Work order: When you reach the line with "Pt 2.64 4.507 52.946" in the data below, begin printing lines exactly, and stop once the line with "Mo 5.319 6.256 92.446" has been printed.

Supplied material:
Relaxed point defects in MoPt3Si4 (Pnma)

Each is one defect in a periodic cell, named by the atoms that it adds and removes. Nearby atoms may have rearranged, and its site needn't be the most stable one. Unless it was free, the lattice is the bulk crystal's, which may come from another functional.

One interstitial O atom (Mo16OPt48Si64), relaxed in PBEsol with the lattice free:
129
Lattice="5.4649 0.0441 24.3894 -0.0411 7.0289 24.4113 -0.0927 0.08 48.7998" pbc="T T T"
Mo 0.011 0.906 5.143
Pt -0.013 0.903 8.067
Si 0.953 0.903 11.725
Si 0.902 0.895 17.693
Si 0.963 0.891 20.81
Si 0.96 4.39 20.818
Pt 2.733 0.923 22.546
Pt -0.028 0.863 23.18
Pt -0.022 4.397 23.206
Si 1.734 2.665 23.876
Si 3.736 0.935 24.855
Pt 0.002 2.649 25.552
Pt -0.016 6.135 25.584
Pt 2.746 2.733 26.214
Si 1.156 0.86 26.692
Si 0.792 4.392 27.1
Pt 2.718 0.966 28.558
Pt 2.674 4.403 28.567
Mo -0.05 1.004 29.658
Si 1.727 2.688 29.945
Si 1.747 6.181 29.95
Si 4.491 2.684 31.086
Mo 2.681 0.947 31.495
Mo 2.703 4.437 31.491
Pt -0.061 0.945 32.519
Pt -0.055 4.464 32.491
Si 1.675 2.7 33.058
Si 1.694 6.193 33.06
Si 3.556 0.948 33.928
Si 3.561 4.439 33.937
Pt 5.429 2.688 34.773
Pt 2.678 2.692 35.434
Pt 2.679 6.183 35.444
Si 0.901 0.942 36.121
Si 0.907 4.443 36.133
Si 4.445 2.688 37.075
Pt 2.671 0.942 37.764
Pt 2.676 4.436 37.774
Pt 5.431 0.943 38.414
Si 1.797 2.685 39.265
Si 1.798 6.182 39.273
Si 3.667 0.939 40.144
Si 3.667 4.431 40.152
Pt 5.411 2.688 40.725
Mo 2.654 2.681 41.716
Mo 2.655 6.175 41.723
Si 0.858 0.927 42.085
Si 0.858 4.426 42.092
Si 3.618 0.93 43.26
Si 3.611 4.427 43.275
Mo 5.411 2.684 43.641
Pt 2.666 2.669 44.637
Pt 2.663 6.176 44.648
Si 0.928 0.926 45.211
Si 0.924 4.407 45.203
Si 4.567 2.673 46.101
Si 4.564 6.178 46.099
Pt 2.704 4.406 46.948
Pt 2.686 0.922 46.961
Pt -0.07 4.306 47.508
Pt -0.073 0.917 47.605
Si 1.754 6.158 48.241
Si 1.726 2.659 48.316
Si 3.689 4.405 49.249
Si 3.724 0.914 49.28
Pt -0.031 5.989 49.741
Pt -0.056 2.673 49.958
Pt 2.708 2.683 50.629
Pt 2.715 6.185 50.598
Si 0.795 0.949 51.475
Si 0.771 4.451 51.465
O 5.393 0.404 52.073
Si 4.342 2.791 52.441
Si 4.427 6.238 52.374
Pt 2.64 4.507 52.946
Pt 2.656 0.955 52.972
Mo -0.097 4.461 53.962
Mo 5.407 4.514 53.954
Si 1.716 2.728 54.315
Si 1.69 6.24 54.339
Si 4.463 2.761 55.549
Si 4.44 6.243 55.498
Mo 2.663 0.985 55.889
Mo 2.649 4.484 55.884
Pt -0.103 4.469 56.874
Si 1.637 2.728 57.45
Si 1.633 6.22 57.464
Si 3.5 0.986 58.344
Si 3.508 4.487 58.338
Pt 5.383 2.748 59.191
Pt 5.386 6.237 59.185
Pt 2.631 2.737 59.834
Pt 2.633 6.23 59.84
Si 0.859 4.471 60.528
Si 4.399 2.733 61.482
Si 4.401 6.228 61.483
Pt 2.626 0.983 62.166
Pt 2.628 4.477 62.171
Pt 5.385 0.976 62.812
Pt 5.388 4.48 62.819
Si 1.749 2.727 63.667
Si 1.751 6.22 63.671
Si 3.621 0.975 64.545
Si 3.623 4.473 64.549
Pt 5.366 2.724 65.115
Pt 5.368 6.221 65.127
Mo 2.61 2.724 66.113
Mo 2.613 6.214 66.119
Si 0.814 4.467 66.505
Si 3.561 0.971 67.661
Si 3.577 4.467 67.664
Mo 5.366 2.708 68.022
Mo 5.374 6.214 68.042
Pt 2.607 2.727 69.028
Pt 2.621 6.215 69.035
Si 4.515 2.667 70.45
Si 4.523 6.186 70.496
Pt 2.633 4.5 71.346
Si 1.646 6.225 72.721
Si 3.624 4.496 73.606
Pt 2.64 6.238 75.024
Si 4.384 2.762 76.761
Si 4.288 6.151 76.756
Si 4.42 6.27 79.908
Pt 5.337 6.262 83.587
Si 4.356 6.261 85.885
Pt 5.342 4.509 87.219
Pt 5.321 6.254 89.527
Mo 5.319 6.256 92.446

--

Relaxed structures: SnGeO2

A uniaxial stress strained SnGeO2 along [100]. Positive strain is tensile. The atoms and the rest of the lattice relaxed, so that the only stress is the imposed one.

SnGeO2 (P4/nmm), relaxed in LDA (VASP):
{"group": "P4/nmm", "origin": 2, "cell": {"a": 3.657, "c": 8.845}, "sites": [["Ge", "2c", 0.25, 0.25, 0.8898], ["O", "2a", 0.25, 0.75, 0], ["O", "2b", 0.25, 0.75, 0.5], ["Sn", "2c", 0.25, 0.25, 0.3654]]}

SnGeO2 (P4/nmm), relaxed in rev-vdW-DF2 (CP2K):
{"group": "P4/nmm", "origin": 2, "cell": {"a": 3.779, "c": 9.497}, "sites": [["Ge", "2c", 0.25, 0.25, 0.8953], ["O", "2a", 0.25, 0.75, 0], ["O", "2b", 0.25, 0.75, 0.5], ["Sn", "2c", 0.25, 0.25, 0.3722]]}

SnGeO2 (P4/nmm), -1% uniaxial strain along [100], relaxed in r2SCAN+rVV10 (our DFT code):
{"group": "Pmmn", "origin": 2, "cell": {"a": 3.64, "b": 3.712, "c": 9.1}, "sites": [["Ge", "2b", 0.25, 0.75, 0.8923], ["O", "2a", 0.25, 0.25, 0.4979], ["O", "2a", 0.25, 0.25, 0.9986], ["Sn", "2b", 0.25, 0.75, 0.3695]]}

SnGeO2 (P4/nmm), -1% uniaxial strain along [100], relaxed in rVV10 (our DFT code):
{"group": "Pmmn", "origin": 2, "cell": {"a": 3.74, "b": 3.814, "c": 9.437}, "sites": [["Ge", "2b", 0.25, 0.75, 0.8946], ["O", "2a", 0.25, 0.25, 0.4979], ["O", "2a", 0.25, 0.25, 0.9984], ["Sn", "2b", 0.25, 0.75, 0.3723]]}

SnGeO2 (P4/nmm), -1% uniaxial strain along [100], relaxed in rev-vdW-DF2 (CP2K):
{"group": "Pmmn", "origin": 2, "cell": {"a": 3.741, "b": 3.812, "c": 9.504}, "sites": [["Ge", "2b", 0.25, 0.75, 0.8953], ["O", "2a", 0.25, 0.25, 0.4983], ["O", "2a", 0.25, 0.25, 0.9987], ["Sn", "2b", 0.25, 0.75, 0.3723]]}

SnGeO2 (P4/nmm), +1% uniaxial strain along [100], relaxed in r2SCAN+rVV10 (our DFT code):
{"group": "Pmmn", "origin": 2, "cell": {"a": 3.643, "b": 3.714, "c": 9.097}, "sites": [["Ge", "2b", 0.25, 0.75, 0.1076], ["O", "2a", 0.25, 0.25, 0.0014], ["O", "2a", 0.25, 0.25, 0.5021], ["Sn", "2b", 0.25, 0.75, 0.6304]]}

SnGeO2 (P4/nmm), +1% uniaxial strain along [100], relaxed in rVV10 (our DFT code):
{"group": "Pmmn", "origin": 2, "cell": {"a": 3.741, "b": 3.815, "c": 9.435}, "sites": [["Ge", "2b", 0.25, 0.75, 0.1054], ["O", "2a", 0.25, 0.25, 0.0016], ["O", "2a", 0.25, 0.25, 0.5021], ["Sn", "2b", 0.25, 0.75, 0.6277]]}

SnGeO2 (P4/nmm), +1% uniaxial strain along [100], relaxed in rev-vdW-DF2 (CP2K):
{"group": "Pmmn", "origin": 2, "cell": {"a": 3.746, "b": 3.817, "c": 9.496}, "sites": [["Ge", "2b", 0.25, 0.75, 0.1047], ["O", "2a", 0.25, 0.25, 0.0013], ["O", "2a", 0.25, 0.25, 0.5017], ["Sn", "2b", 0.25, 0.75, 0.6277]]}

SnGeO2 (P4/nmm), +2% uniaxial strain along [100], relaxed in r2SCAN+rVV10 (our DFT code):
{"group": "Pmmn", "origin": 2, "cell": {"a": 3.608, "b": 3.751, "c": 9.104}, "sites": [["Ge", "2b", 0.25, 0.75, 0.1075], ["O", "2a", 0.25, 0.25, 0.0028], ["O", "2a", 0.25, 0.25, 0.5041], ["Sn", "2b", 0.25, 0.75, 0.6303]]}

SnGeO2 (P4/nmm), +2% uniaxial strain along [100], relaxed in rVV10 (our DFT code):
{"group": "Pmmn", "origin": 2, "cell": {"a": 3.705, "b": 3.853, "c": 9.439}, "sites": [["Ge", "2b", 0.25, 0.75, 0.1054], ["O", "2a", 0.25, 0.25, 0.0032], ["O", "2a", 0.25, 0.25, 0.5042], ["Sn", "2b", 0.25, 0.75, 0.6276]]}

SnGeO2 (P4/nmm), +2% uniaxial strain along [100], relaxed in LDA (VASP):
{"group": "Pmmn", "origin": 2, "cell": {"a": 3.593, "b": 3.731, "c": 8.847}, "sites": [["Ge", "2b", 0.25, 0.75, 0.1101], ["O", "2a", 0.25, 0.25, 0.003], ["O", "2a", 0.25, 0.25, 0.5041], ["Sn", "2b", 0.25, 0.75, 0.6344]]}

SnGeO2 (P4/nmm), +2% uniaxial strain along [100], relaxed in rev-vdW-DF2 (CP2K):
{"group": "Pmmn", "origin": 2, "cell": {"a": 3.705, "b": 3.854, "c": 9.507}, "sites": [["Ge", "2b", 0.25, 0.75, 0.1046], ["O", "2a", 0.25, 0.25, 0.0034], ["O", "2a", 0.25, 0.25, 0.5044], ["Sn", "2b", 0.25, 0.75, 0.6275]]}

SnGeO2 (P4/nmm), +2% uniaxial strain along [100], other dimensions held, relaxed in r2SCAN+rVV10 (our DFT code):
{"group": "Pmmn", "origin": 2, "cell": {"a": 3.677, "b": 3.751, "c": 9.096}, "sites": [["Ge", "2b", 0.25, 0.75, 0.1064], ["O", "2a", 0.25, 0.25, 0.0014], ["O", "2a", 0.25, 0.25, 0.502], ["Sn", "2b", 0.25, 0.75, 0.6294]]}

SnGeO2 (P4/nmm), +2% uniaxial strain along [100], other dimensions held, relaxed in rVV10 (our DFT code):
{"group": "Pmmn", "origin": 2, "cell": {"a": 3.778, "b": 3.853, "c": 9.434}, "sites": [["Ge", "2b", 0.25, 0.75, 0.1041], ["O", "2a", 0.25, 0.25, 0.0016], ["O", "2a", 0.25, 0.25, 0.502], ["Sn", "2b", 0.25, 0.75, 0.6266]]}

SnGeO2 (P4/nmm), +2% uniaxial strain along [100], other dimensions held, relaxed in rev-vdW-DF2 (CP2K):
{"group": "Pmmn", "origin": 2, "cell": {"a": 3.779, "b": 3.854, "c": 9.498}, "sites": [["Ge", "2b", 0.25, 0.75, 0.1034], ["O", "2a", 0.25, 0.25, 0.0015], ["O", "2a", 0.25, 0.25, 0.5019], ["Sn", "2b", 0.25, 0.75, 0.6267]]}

Completed task:
Pt 2.64 4.507 52.946
Pt 2.656 0.955 52.972
Mo -0.097 4.461 53.962
Mo 5.407 4.514 53.954
Si 1.716 2.728 54.315
Si 1.69 6.24 54.339
Si 4.463 2.761 55.549
Si 4.44 6.243 55.498
Mo 2.663 0.985 55.889
Mo 2.649 4.484 55.884
Pt -0.103 4.469 56.874
Si 1.637 2.728 57.45
Si 1.633 6.22 57.464
Si 3.5 0.986 58.344
Si 3.508 4.487 58.338
Pt 5.383 2.748 59.191
Pt 5.386 6.237 59.185
Pt 2.631 2.737 59.834
Pt 2.633 6.23 59.84
Si 0.859 4.471 60.528
Si 4.399 2.733 61.482
Si 4.401 6.228 61.483
Pt 2.626 0.983 62.166
Pt 2.628 4.477 62.171
Pt 5.385 0.976 62.812
Pt 5.388 4.48 62.819
Si 1.749 2.727 63.667
Si 1.751 6.22 63.671
Si 3.621 0.975 64.545
Si 3.623 4.473 64.549
Pt 5.366 2.724 65.115
Pt 5.368 6.221 65.127
Mo 2.61 2.724 66.113
Mo 2.613 6.214 66.119
Si 0.814 4.467 66.505
Si 3.561 0.971 67.661
Si 3.577 4.467 67.664
Mo 5.366 2.708 68.022
Mo 5.374 6.214 68.042
Pt 2.607 2.727 69.028
Pt 2.621 6.215 69.035
Si 4.515 2.667 70.45
Si 4.523 6.186 70.496
Pt 2.633 4.5 71.346
Si 1.646 6.225 72.721
Si 3.624 4.496 73.606
Pt 2.64 6.238 75.024
Si 4.384 2.762 76.761
Si 4.288 6.151 76.756
Si 4.42 6.27 79.908
Pt 5.337 6.262 83.587
Si 4.356 6.261 85.885
Pt 5.342 4.509 87.219
Pt 5.321 6.254 89.527
Mo 5.319 6.256 92.446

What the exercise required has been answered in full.